Santulli didn’t hold on to all of the shares he received. He contributed a portion of his proceeds from the sale to his charitable foundation, the RTS Family Foundation, and other philanthropic groups, according to a person familiar with the transaction who asked not to be identified because Santulli’s holdings are private.

Other Executive Jet executives received compensation for equity positions too, the person said. Santulli left NetJets in 2009, and is chief executive officer of Dublin-based Milestone Aviation Group Ltd.

In 1995, without disclosing terms, Buffett used Berkshire shares to buy two retailers: R.C. Willey Home Furnishings Inc. of Salt Lake City, and North Kansas City, Missouri-based Helzberg’s Diamond Shops Inc. Berkshire’s 1995 annual report disclosed that it paid a combined 15,762 shares for both companies.

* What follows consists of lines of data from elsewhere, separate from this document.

We ran LAK ΔSCF on r2SCAN geometries on an O atom (neighbours Zn at 2.02 Å (which has 3 O), In at 2.14 Å (5 O), In at 2.26 Å (5 O), In at 2.30 Å (6 O); 2.39 Å from the defect) at an O vacancy holding one H (charge +1; as H on metal; the missing O was bonded to 1 In and 2 Zn; nearest metals Zn at 1.5 Å, Zn at 1.6 Å, In at 2.5 Å, Ga at 2.9 Å and Zn at 3.4 Å) in low-density amorphous structure of InGaZnO4 at 5.53 grams per cubic centimetre (remark: not checked against measurements; a learned potential made the glass; without the cell's charged background, about 0.2 eV higher per unit of positive charge) and found that its O 1s binding energy relative to the average for oxygen in the defect-free film is -0.27 eV.
When the gas-phase dissociative ionization e⁻ + As(NH2)2 → As(NH2)⁺ + NH2 + 2 e⁻ is calculated with r2SCAN-D4//ωB97X-D3(BJ) (remark: not checked against measurements), the thermochemical threshold at 0 K is 10.30 eV.
When SiHCl2* → SiCl2* + H* on the Si-terminated tetragonal MoSi2(112) surface is calculated with rev-vdW-DF2 (remark: not checked against measurements), the reaction energy with each species adsorbed separately is -0.25 eV.
We ran ωB97M-V/SMD//B3LYP-D4 on the aqueous cleavage of the Ge-Ge bond of Ge(GeH3)(OH)2-GeH3 (a cluster model of germanium) by water (helped by ethylenediamine) (microsolvated by 3 extra waters, 1 mol/L etchant, associative route) (remark: this method missed its lab check; ωB97M-V's barriers for Ge and SiGe are far above those from measured etch rates) and found that its Gibbs free energy barrier at 25 °C (largest rise from the reactants or any preceding minimum) is 92.8 kJ mol⁻¹, its decadic logarithm of the Eyring–Polanyi rate per bond in s⁻¹ at 25 °C with etchant at 1 mol dm⁻³ is -3.5 and its log10 of the dilute-limit bimolecular TST rate constant per bond in M⁻¹ s⁻¹ at 25 °C is -3.5.
We ran r2SCAN-D4//PBE0-D3(BJ) on the gas-phase reaction Sr(OAc)2 → Sr(OAc) + OAc (remark: not checked against measurements) and found that its bond dissociation enthalpy (BDE) at 298 K is 496.2 kJ mol⁻¹.
When Al impurity in hafnium in P6_3/mmc is calculated with PBEsol on r2SCAN geometries (remark: the same calculation in r2SCAN missed its lab check on differences between solutes), the equilibrium E_a for diffusion via vacancies, from the ground-state site is 3.39 eV.
We ran r2SCAN meta-GGA on oxygen-deficient monoclinic ZrO2 (P21/c) with Sr at a cation fraction of 6.25%, compensating vacancies at 3.12% of the oxygen positions and plane-by-plane dopant filling of contiguous cation planes normal to the polar cell's b axis (σ = 0, Zr30Sr2O62 supercell) (remark: not checked against measurements) and found that its relative energy with respect to the ferroelectric Pca2_1 phase is -21.8 meV per formula unit.
We ran r2SCAN+rVV10//rev-vdW-DF2 on CH3N_ads on molybdenum (321) (remark: the same calculation in rev-vdW-DF2 missed its lab check) and found that its formation energy (gas-phase references: CH4, NH3, H2) is -0.51 eV.
When the reaction Al* + 3 F* + 2 HCl(g) → Al vacancy + AlFCl2(g) + 2 HF(g) at a top Al atom (originally bonded to 3 F and 3 O) on fluorinated α-Al2O3(0001), with 10.2 F per nm² (in a rebuilt form of the surface, 1.37 nm² cell) is calculated with r2SCAN+rVV10 (remark: this method missed its lab check on which materials etch; the starting site has a lower form; the surface has many rebuilt forms, and lower ones may exist), the energy change of the overall reaction per etched atom is 5.16 eV.
We ran B3LYP-D4/C-PCM on the second intermediate in the aqueous cleavage of the In-O bond of In(OH)2(H2O)-OZn(OH)(H2O)2 (a cluster model of an oxide of In, Ga, Zn or Sn, such as IGZO or ITO) by H2O2 (keeping its O-O bond) (3 further explicit waters, etchant at 1 mol/L, a path on which the metal first binds the new group; at this point: with the bond whole and a new group other than water on the metal) and found that its indium–oxygen separation along the bond to the leaving group is 2.162 angstrom.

Based on the company’s share price on the day the deal closed, Berkshire spent $173 million in stock for the jewelry business, according to a regulatory filing that shows Barnett Helzberg and his wife, Shirley, received 7,510 shares directly. Today, the 79-year-old’s stake would be valued at $1.3 billion.

Philanthropic Giving

Much of that has been given to charitable interests, according to a person familiar with Helzberg’s giving who asked not to be identified because the matter is private. Recipients include the Helzberg Hall at Kansas City’s Kauffman Center for the Performing Arts and the Kansas City Zoo.

If Bill Child, 81, Willey’s CEO, received three-quarters of the remaining 7,730 shares, he would be a billionaire today had he held onto the stock.